-- TASK GOAL --
According to the issue report on Dataset API object and DatasetFactory compatibility, which relation does the test on the DatasetWSClientITests check?

-- SUPPLIED PASSAGE --
━━━━━━━━━━━━━━━━

Issue 11223

Dataset API object and DatasetFactory might be not compatible

11223
Reporter: jcuadra
Type: Bug
Summary: Dataset API object and DatasetFactory might be not compatible
Priority: Blocker
Resolution: Fixed
Status: Closed
Created: 2012-05-22 16:28:14.678
Updated: 2013-12-16 17:51:01.981
Resolved: 2012-05-23 11:28:02.404
        
Description: The problem is as follows, going to explain it step by step.

On the DatasetWSClientITests there is a test which checks that the "hosting" relation is persisted and brought back in a subsequent GET request.

━━━━━━━━━━━━━━━━

-- PROVIDED DATA --
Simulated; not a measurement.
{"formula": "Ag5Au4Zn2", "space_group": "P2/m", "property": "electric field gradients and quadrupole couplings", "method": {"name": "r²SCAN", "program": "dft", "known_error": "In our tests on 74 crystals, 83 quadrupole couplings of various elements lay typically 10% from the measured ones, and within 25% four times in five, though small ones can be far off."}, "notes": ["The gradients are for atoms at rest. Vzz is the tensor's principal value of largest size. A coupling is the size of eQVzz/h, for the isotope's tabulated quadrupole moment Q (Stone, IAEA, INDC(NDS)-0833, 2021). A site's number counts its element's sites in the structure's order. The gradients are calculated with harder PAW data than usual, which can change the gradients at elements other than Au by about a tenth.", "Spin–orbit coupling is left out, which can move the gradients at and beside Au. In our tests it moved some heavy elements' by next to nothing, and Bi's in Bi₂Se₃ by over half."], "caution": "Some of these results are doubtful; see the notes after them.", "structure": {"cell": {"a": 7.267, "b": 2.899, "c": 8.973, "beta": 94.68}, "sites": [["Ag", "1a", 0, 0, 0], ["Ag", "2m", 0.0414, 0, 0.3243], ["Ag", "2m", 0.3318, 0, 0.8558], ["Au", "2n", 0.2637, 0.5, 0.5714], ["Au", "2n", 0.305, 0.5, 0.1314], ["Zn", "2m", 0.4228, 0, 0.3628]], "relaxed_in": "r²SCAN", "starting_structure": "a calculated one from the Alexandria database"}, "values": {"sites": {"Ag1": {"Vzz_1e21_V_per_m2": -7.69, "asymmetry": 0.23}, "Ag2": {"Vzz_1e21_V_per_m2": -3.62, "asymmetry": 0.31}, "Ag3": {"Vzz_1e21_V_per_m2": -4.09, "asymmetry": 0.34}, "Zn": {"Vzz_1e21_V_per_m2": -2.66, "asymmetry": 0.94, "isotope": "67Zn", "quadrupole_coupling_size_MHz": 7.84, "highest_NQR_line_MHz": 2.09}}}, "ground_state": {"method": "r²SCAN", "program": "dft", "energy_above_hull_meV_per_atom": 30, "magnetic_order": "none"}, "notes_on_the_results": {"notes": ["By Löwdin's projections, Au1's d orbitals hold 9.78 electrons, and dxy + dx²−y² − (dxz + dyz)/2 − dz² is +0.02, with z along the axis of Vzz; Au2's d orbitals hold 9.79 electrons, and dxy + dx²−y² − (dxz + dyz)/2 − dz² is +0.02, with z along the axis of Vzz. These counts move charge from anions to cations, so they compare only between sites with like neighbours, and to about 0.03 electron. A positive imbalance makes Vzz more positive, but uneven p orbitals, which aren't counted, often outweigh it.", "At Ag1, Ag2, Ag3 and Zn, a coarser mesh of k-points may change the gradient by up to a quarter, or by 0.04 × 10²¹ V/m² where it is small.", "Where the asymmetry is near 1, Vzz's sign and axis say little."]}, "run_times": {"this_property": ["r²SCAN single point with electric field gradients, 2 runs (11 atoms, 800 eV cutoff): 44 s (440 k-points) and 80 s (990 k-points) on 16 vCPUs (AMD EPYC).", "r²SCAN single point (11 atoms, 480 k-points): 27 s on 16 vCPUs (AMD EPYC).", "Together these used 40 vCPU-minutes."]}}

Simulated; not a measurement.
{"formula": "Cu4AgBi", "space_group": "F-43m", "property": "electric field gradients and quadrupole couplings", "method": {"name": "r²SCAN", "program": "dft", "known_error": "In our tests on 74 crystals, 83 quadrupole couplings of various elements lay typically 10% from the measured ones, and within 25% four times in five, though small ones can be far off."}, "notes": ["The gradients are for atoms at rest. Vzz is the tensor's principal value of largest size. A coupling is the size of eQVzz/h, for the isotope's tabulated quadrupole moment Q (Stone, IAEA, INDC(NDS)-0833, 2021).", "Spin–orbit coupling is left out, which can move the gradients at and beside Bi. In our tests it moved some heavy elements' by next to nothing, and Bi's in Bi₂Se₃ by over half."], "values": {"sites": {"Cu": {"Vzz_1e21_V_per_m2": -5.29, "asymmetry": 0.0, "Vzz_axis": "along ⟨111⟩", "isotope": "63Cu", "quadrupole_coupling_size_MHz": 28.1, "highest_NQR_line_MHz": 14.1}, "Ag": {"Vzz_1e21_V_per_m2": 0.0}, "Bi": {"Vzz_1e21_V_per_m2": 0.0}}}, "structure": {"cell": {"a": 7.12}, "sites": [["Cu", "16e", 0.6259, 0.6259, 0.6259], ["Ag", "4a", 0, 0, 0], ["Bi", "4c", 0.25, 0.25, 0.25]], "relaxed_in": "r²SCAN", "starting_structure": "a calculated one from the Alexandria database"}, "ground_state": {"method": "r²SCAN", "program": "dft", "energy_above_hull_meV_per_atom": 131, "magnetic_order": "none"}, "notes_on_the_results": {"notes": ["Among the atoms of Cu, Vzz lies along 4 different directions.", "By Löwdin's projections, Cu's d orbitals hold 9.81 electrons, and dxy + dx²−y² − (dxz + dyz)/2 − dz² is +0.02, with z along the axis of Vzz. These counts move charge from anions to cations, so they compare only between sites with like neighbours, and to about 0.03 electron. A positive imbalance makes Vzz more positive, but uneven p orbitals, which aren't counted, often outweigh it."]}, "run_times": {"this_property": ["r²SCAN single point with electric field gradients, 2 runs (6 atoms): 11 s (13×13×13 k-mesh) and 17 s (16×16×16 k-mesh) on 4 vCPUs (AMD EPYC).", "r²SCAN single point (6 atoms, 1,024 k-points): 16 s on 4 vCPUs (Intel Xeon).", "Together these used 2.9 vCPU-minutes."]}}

━━━━━━━━━━━━━━━━

-- SOLUTION TO THIS PROBLEM --
The "hosting" relation.